You should probably benchmark both approaches, before letting your (sensible) prejudices drive you to a decision. I would not be surprised at all if ZFS in the CPU running a sensible disk scheduler and a great cache management algorithm might outperform the Adaptec hardware, already on the initial benchmark. Obviously the benchmark should use a workload similar to what you really do. If your intended use is as a build machine running parallel make, and your benchmark is a sequential dd of a terabyte, you're fooling yourself (and vice versa).
What would I do? The obvious answer is: Buy, cheat or steal yourself a modern disk controller and a modern disk, and get on with life. The problem with this approach is that you might get caught stealing it, and you said this is not an option. So forget this. My serious advice would be this: If you can survive with 1280 GB of capacity, then just use the four disks in mirrored mode, using ZFS for mirroring. If you If you absolutely need the 1920 GB of capacity, then use ZFS to do the RAID-Z 3+P array using four raw disks. If the Adaptec hardware RAID is actually faster, and you absolutely need the extra speed, the go with your 2x 960 GB solution,
Here's why. I really don't like small hardware RAID controllers. To begin with, they tend to not be terribly fast in RAID mode, in particular on small writes. They also tend to have serious issues in case of power loss or controller firmware failure; those tend to cause data loss more often than one likes. In contrast, ZFS is remarkable stable and safe. Another issue is the following: The data loss rate of a RAID array depends crucially on the rebuild time of the array. And I wonder whether after a disk failure, your P4 CPU with ZFS might be able to rebuild faster onto a spare disk, than the Adaptec can do it. This is particularly true if your file system isn't completely full: ZFS only needs to rebuild allocated space, while the Adaptec has to rebuild every block (it doesn't know whether the space holds a file or is free space). Furthermore, ZFS has very good scrubbing, which will help find bad sectors much earlier. With big disks, the biggest cause of data loss is a "strip kill": You suffer one disk failure, and while rebuilding onto a spare disk, you find a bad sector on one of the good disks, and now your data is toast. Regular scrubbing is the best prevention of strip kills. One other argument is this: If you use ZFS to do the RAID, you can easily set up a monitoring system, which alerts you quickly when a disk fails (because the sooner you get there with a spare and start the rebuild, the less likely it is that a second disk goes down before you get there). With a hardware RAID solution, you need to set up complex and flimsy monitoring software to accomplish the same thing. The worst thing that can happen to a RAID array is that a disk fails, the array is running in degraded mode (waiting for a spare to rebuild onto) for weeks or months, and nobody knows about it.

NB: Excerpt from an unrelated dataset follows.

H2(g)", "electronic energy, and free energy at 200, 300 and 400 °C with each gas at 1 bar, in eV": {"rev-vdW-DF2": [-12.47, -20.58, -21.72, -22.88], "r²SCAN+rVV10": [-12.01, -20.13, -21.27, -22.43], "optB88-vdW": [-14.07, -22.19, -23.32, -24.49], "RPBE": [-8.52, -16.64, -17.78, -18.94]}, "agreement": "The functionals agree on the sign at 300 °C, where they differ by up to 5.54 eV, or 26% of its mean size."}, "SiH3N(CH3)2": {"reaction": "7/4 NiSi2(s) + SiH3N(CH3)2(g) → 1/4 Si3N4(s) + 7/4 NiSi(s) + 2 SiC(s) + 9/2 H2(g)", "electronic energy, and free energy at 200, 300 and 400 °C with each gas at 1 bar, in eV": {"rev-vdW-DF2": [-2.16, -4.37, -4.69, -5.01], "r²SCAN+rVV10": [-2.15, -4.36, -4.67, -5.0], "optB88-vdW": [-2.39, -4.6, -4.91, -5.24], "RPBE": [-0.97, -3.18, -3.5, -3.82]}, "agreement": "The functionals agree on the sign at 300 °C, where they differ by up to 1.41 eV, or 32% of its mean size."}}, "decomposition_in_the_gas": {"method": "Single points in Gaussian bases in our DFT code, on PBE0-D3(BJ) structures, for the single steps that a search with the learned potential OrbMol-v2 found likeliest. Saddles have transition-state theory's rates, and bonds that break without one a ceiling, from rejoining at every collision. The rates are for 10 Pa of the vapour in 100 Pa of N2, and are forward ones alone, so less is lost where the products rejoin. Surfaces, chains and routes of several steps aren't counted, and can be far faster. Against 5 measured rates of silanes' and aluminium alkyls' eliminations at high pressure, the rates were off by a mean factor of 18.1 in ωB97M-V, 19.8 in PBE0-D3(BJ) and 86.0 in r²SCAN-D4. As free-energy barriers, in ωB97M-V, 8 differences between them of over 0.2 eV (0.68 on average) were 29% off, and 100% had the right sign. So ωB97M-V missed our pass mark (tenfold, with differences under 50% off and 85% right in sign). No transition metal's rate was checked, nor the slowing at low pressure. These rates aren't in the simulation.", "Ni(dmap)2": {"fastest_at_400_°C": "Ni(dmap)2 → NiH(dmap) + CH3N(CH3)CH2C(CH3)O", "doubts": ["Some of these results are doubtful; see the notes after them."], "log10 of the calculated channels' forward rate per second at 200, 300 and 400 °C": {"ωB97M-V": [-4.7, -1.4, 0.9], "PBE0-D3(BJ)": [-3.3, -0.3, 1.9], "r²SCAN-D4": [-3.3, 0.2, 2.5], "ωB97M(2)": [-8.7, -3.2, 0.1], "CCSD(T)": [-6.8, -1.6, 0.8]}, "notes_on_the_results": {"doubts": ["The total lacks Ni(dmap)2 → Ni(dmap)(CH3) + CH3N(CH3)CH2CHO, which has no rate but may be faster.", "The fastest channel, Ni(dmap)2 → NiH(dmap) + CH3N(CH3)CH2C(CH3)O, needs a change of spin, so its real rate may be lower by many powers of ten.", "ωB97M-V's energy of Ni(dmap)2 → NiH(dmap) + CH3N(CH3)CH2C(CH3)O is 44 kJ/mol below CCSD(T)'s 293 (both electronic), so the main value is unsure.", "The energy of Ni(dmap)2 → NiH(dmap) + CH3N(CH3)CH2C(CH3)O by ωB97M(2) lies 49 kJ/mol outside the other functionals' 243 to 262 (all electronic). Either side may be wrong."]}}, "SiH3N(CH3)2": {"fastest_at_400_°C": "SiH3N(CH3)2 → SiHN(CH3)2 + H2", "log10 of the calculated channels' forward rate per second at 200, 300 and 400 °C": {"ωB97M-V": [-14.8, -9.8, -6.3], "PBE0-D3(BJ)": [-13.4, -8.7, -5.3], "r²SCAN-D4": [-12.9, -8.2, -4.8], "ωB97M(2)": [-15.8, -10.6, -7.0], "CCSD(T)": [-15.0, -10.0, -6.5]}}}}, "simulated_growth": {"about": "Simulated every 25 °C. Growth is the metal's atoms a nm² in the last cycle, and counts from 0.15. It's unlimited, as in chemical vapour deposition, if it's over 30 or if a dose of the precursor by itself still deposits over a quarter as much after 200 to 1,600 s of it, on the shared steps, which lack any traps that this cycle's add. That deposit may then still be changing, by tenfold or more. What one reactant deposits otherwise is named at about that share, and etching is a net loss of the metal. Such rates assume an endless supply of gas. Self-limited growth needn't be saturated, since the cycle may clear the residues that stop a reactant by itself: in one such cycle, a tenfold dose of Al(CH3)3 gave 2 to 7 times as much Al at 300 to 500 °C. A window is where growth is self-limited, the metal's share of the deposit is within 9 at.% of the film's, the precursor doesn't go on depositing with its residues, and no foreign solid is named. One is named only if it's favoured at the end of every dose (in unlimited growth, of the precursor's), among the elements and the incomplete set of compounds, nearly all binary, that were calculated. The face also has to hold over one atom a nm² of each of its foreign elements, even if only in whole ligands, so a solid may be favoured within a window too. Of several, the one that gains most for each of its atoms is named, though another may be more stable. That test can rest on a trace of adatoms, whose chemical potential is numerically unsure by 0.3 eV or more, and which may be far too few for that solid to grow. All four functionals put every checked deposition from a halide, a carbonyl or RuO4 too far uphill, by about half of its enthalpy's mean size, so a lack of growth, or etching, may be false even where they agree.", "doubt": "Any metal from the precursor by itself grows at this compound face's rates, though it would soon cover the face, so such growth may be false. The precursor's carbon has no sink in the model's main runs, so any that stays shuts the face, and limits the growth by assumption. A lack of deposition by the precursor alone, or a window's upper end, is therefore no sign that it's stable. In the other limit, if its carbon can also become graphite with no barrier, which may be too easy, the precursor alone still stops up to 650 °C in rev-vdW-DF2. Other residues, or fragments that don't reach bare C, can still shut the face, so that is no sign of stability either. Near or below the simulated amounts of O*, DFT's layers rebuild the face or react, so their saturation is unsure, and a real face may go on reacting.", "rev-vdW-DF2": {"outcomes": {"50 to 575 °C": "no growth of NiSi2, with solid SiO2 favoured", "600 to 650 °C": "unlimited growth, with solid SiO2 favoured"}, "°C": [100, 150, 200, 250, 300, 350, 400], "Ni in a cycle": [0, 0, 0, 0.0081, 0, 0, 0], "Si in a cycle": [0, 0, 0, 0.016, 0, 0, 0], "Ni from the precursor alone, with no sink for its carbon": [0, 0, 0, 0.021, 0, 0, 0.0056], "Ni from the precursor alone, if its residues can form solids, and its carbon graphite, with no barrier": [0, 0, 0, 0.021, 0, 0.005, 0.0056], "still_changing_in_the_last_cycle": "50 to 100, 175 and 225 to 250 °C", "C left in broken ligands by its first dose": [6.4, 12, 17, 12, 6.0, 2.6, 0.87], "at_400_°C_where_the_cycles_give_no_growth": {"left_on_each_nm2": {"Si*": 16, "O*": 11}, "most_limiting_step": "CH2* + O* → HCHO*, in the dose and purge of SiH3N(CH3)2. Its barrier on the bare face is 0.89 eV. Made ten times faster both ways, it raises the growth a few cycles later from 0.0018 to 0.0028, the most of 1 tried that pile up no residue. Over the last 20 of 200 more cycles the mean growth is 0.00074 with that haste, and 0.00023 without."}}, "r²SCAN+rVV10": {"outcomes": {"50 to 625 °C": "no growth of NiSi2, with solid SiO2 favoured", "650 °C": "self-limited growth, with solid SiO2 favoured"}, "°C": [100, 150, 200, 250, 300, 350, 400], "Ni in a cycle": [0, 0, 0, 0.0063, 0, 0, 0], "Si in a cycle": [0.01, 0, 0, 0.013, 0.0096, 0, 0], "Ni from the precursor alone, with no sink for its carbon": [0, 0, 0, 0, 0.024, 0, 0], "Ni from the precursor alone, if its residues can form solids, and its carbon graphite, with no barrier": [0, 0, 0, 0, 0.024, 0, 0], "still_changing_in_the_last_cycle": "100 to 175 and 250 to 300 °C", "C left in broken ligands by its first dose": [8.8, 10, 20, 19, 16, 5.7, 2.7], "at_400_°C_where_the_cycles_give_no_growth": {"left_on_each_nm2": {"Si*": 16, "O*": 11}, "most_limiting_step": "The face is still slowly filling with O, of which the doses remove less than they bring."}}, "optB88-vdW": {"outcomes": {"50 to 550 °C": "no growth of NiSi2, with solid SiO2 favoured", "575 °C": "self-limited growth, with solid SiO2 favoured", "600 to 650 °C": "unlimited growth, with solid SiO2 favoured"}, "°C": [100, 150, 200, 250, 300, 350, 400], "Ni in a cycle": [0, 0, 0, 0, 0, 0, 0], "Si in a cycle": [0.038, 0, 0, 0.0054, 0, 0, 0.0057], "Ni from the precursor alone, with no sink for its carbon": [0, 0, 0, 0.027, 0.013, 0.015, 0.021], "Ni from the precursor alone, if its residues can form solids, and its carbon graphite, with no barrier": [0, 0, 0, 0.027, 0.013, 0.015, 0.021], "still_changing_in_the_last_cycle": "50 to 325 °C", "C left in broken ligands by its first dose": [6.4, 16, 20, 18, 7.1, 6.2, 3.5], "at_400_°C_where_the_cycles_give_no_growth": {"left_on_each_nm2": {"Si*": 16, "O*": 11}, "most_limiting_step": "CH2* + O* → HCHO*, in the dose and purge of SiH3N(CH3)2. Its barrier on the bare face is 0.89 eV. Made ten times faster both ways, it raises the growth a few cycles later from 0.0023 to 0.0042, the most of 1 tried that pile up no residue. Over the last 20 of 200 more cycles the mean growth is 0.0018 with that haste, and 0.00034 without."}}, "RPBE": {"outcomes": {"50 to 650 °C": "no growth of NiSi2"}, "°C": [100, 150, 200, 250, 300, 350, 400], "Ni in a cycle": [0, 0, 0, 0, 0, 0, 0], "Si in a cycle": [0, 0, 0, 0, 0, 0, 0], "Ni from the precursor alone, with no sink for its carbon": [0, 0, 0, 0, 0, 0, 0], "Ni from the precursor alone, if its residues can form solids, and its carbon graphite, with no barrier": [0, 0, 0, 0, 0, 0, 0], "still_changing_in_the_last_cycle": "550 to 650 °C", "C left in broken ligands by its first dose": [0, 0, 0, 0, 0, 0, 0], "at_400_°C_where_the_cycles_give_no_growth": {"left_on_each_nm2": {"Si*": 1.5}, "most_limiting_step": "Ni(dmap)2* → Ni(CH3N(CH3)CH2C(CH3)O)(dmap)* + H*, in the dose and purge of Ni(dmap)2. Its barrier on the bare face is 0.69 eV. Made ten times faster both ways, it raises the growth a few cycles later from 5.8e-05 to 0.00057, the most of 27 tried that pile up no residue. Over the last 20 of 200 more cycles the mean growth is 0.00053 with that haste, and 5.8e-05 without."}}, "rev-vdW-DF2, if every adsorbate crowds every other": {"50 to 525 °C": "no growth of NiSi2, with solid SiO2 favoured", "550 to 650 °C": "self-limited growth, with solid SiO2 favoured"}}, "one_simulated_cycle": {"about": "Cycle 22 of rev-vdW-DF2's simulation at 400 °C, on each nm². Only the largest amounts are given.", "doses": [{"dose": "Ni(dmap)2", "gases_given_off_less_taken_up": {}, "left_after_its_purge": {"Si*": 16, "O*": 11}, "change_in_solids": {}}, {"dose": "SiH3N(CH3)2", "gases_given_off_less_taken_up": {"H2(g)": 0.0088}, "left_after_its_purge": {"Si*": 16, "O*": 11}, "change_in_solids": {}}]}, "simulated_window_up_to_400_°C": {"rev-vdW-DF2": "none", "r²SCAN+rVV10": "none", "optB88-vdW": "none", "RPBE": "none", "agreement": "No functional has one.", "rev-vdW-DF2, if every adsorbate crowds every other": "none"}}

Also, I don't believe that parity-based RAID codes are a good idea, either for small hardware-based controllers (parity-based RAID is actually horrendously complex, and implementations on boards tend to have holes in both performance and reliability), nor for household or amateur workloads (which tend to be heavy on small writes, and bursty and uneven workloads). RAID-5 is great for big sequential stuff, like data mining or video processing, or supercomputers. It should be left to highly trained experts in white lab coats (and with a good liability insurance policy). But your workload is probably not that, nor do you look good in a white lab coat.
Hope this helps. And if it doesn't, it might at least amuse you.